12:51 28.01.2019(updated 13:36 28.01.2019)

Earlier, the United States and Israel, alongside a handful of other nations, recognised opposition leader Juan Guaido as the interim president.

The Kremlin has not made contact with leader of the Venezuelan opposition, Juan Guaido, and there are no such plans at the moment, Dmitry Peskov stressed.

Venezuelans themselves must resolve the situation in the country within the framework of the constitution, Russian Presidential spokesman Dmitry Peskov said, adding that external interference will only aggravate the situation, so Russia is avoiding this, unlike other countries.

"Now the main thing is that the Venezuelans themselves should settle all the differences that may be between them within the framework of the constitutional field, and the only way we can help is not to interfere in this situation, as some countries directly do. Intervention only aggravates this situation," Peskov told reporters.

Assistance to Venezuela

Peskov dismissed reports that Russia allegedly ensured protection for Venezuelan President Nicolas Maduro.

"You know, these are conspiracy theory-related reports. It can be seen on the site, security guards in Venezuela, who guard Maduro, think logically. Just don't react to canards," Peskov told reporters.
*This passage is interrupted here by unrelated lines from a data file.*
Output of a DFT surrogate

We ran ML-r2SCAN on amorphous SiO2/HfO2 with an oxide layer of 75% Yb and 25% Ge (remark: a learned potential made the glass; this method failed a lab check; the HfO2 is largely crystalline) and found that its ΔV_T is -0.212 V.
We ran ML-r2SCAN on a (11-23)-oriented surface of hexagonal Ta5N6 in No. 193 and found that its surface energy σ is 2.29 J/m^2.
NaSr3Y7Cd2Te16 (P-3m1) by ML-DFT (r2SCAN) => bulk modulus 31.7 GPa
isokite (CaMg(PO4)F) by ML-DFT (r2SCAN) => bulk modulus 104 GPa
Na4Ba8SbAs3O4 (Pm, No. 6) by ML-r2SCAN+rVV10 => bulk modulus 40.9 GPa
IrCrN2 (I-42d, No. 122) by ML-DFT (r2SCAN) => bulk modulus 233 GPa
Ni2Pd4GaSi5 (Pmc21) by ML-DFT (r2SCAN) => bulk modulus 164 GPa
La6In2CO (Fm-3m, No. 225) by ML-DFT (r2SCAN) => bulk modulus 64 GPa
Ba3CaCr2O8 (Amm2, No. 38) by ML-r2SCAN+U => bulk modulus 116 GPa
P11H9ClCuN9 (P21/m, No. 11) by ML-r2SCAN+rVV10 => bulk modulus 25.9 GPa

Compound & Method & Remark & Ideal work of separation (W_sep) [J/m2] \\
\hline
Pm-3m BaMoO3(100) on P4/nmm WO3(001) & ML-r2SCAN+rVV10 & this method failed a lab check & 1.72 \\
hexagonal LiO (10-10)/cubic TiC (100) interface & ML-r2SCAN+rVV10 & this method failed a lab check & 1.15 \\
tetragonal Ba3TiS5 (001)/hexagonal Mg (10-10) interface & ML-r2SCAN+rVV10 & this method failed a lab check & 0.83 \\
tetragonal ZnSnP2 (110)/cubic Cu (100) interface, coincidence cell 2 & ML-r2SCAN+rVV10 & this method failed a lab check & 2.07 \\
cubic TiN (100)/orthorhombic Ag3PS4 (110) interface & ML-r2SCAN+rVV10 & this method failed a lab check & 0.78 \\
P-3m1 PtSe2(0001) on Pm-3m BaSnO3(110) & ML-r2SCAN+rVV10 & this method failed a lab check & 0.37 \\
P4/mmm NbIr(100) on I-42d CuInTe2(110) & ML-r2SCAN+rVV10 & this method failed a lab check & 2.59 \\
hexagonal V2AlC (0001)/orthorhombic CuTe (001) interface & ML-r2SCAN+rVV10 & this method failed a lab check & 2.25 \\
cubic KMnF3 (110)/orthorhombic Y3GaO6 (110) interface & ML-r2SCAN+rVV10 & this method failed a lab check & 1.31 \\
cubic TbAs (100)/cubic ZnSe (110) interface, coincidence cell 2 & ML-r2SCAN+rVV10 & this method failed a lab check & 0.51 \\
F-43m SiGe(110) on F-43m YNiBi(110) & ML-r2SCAN+rVV10 & this method failed a lab check & 1.92 \\
cubic Sc2O3 (100)/trigonal Rb2PtC2 (11-20) interface & ML-r2SCAN+rVV10 & this method failed a lab check & 1.20 \\
hexagonal SrPd5 (10-10)/rhombohedral RbSmSe2 (0001) interface & ML-r2SCAN+rVV10 & this method failed a lab check & 0.83 \\
cubic Ag (100)/tetragonal AuBr (001) interface & ML-r2SCAN+rVV10 & this method failed a lab check & 0.44 \\
rhombohedral KDyS2 (10-11)/Cu3SbSe4 (110) (Pmn2_1) interface & ML-r2SCAN+rVV10 & this method failed a lab check & 0.50 \\
tetragonal ZrH2 (101)/tetragonal InGaSb2 (100) [zincblende (110)] interface & ML-r2SCAN+rVV10 & this method failed a lab check & 1.15 \\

During the press conference, the spokesperson was asked if any additional assistance to the Venezuelan president, including military and financial aid, was being discussed.

"No," Peskov answered.

Kremlin has no information on the reported flight of Rossiya special flying squad plane to South America, Peskov added.

"We do not have such information. We do not perform flight dispatching functions," Peskov said.

The squad operates flights of Russia's top officials. Media reported that one of its planes flew to South America on January 19.

Political Situation in Venezuela

Last Wednesday, Juan Guaido, the head of the opposition-led National Assembly, declared himself the country's interim president amid the ongoing political crisis.

In turn, Venezuelan President Nicolas Maduro accused the US, which immediately recognised Guaido as interim president, of staging a coup in the country. Maduro announced last week his decision to cut diplomatic ties with the United States and ordered its diplomats out.

Several regional and European governments also recognized Guaido. Four EU countries said they would recognize Guaido if Venezuelan authorities failed to call a new presidential election within eight days.

Russia said that it recognized only Maduro as the legitimately elected president of Venezuela and also voiced readiness to mediate dialogue between the government and the opposition.